I am reading an article on optimal control by Jean-Pierre RAYMOND and on page 57, in the proof of Theorem 5.4.4 he uses the fact that
$\int_{\Omega} |\nabla((-\Delta)^{-1}f)|^2=\langle f,(-\Delta)^{-1}f\rangle_{H^{-1} \times H^1_0} $
The only way I can explain this to myself is by the following argument : If we take the norm $\|g\|_{H^1}=\int_\Omega|\nabla g|^2$ on $H^1$, then because of the Riesz representation theorem, for every $f\in H^{-1}$ there exists a $u_f\in H_0^1$ such that
$\langle f,g\rangle_{H^{-1} \times H^1_0}=\int_\Omega \nabla g\nabla u_f$
for every $g\in H_0^1$. Now we can identify $u_f$ by the isomorphism $(-\Delta)^{-1}:H^{-1}\rightarrow H^1_0$ and we finally get
$\langle f,g\rangle_{H^{-1} \times H^1_0}=\int_\Omega \nabla g\nabla (-\Delta)^{-1}f$.
By replacing $g$ with the term above yields the result. I'm not quite sure if this correct though, some help would be appreciated
Thank you in advance!
You have the right idea.

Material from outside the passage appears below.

# A fitted model's guesses for possibly hypothetical materials

At the ML-r2SCAN level, the (0001) surface of rhombohedral CaY4AgAlBi [R-3] shows a surface energy of 0.86 J m⁻².

According to ML-r2SCAN, the (010) surface of Tl3Ta8Ir8In3Sn5 [Pmm2] has a surface energy of 0.97 J m⁻².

Let's introduce $g=(-\Delta)^{-1}f$, so that the claim becomes more readable: $$\int_{\Omega} |\nabla g|^2=\langle -\Delta g,g \rangle_{H^{-1} \times H^1_0}\tag1$$ Recall the general definition of $-\Delta g$: it is the distribution $T$ that acts on test functions $\varphi$ by $$ T(\varphi) = -\int g\Delta \varphi\tag2$$ When $g\in H^1$, we can integrate by parts on the right, obtaining another formula for $T$: $$ T(\varphi) = \int \nabla g \nabla \varphi\tag3$$ The right hand side of (3) is a continuous linear functional on $ H^1_0$, and therefore $T$ extends to an element of $H^{-1}$. Computing $T(g)$ according to (3), we get (1).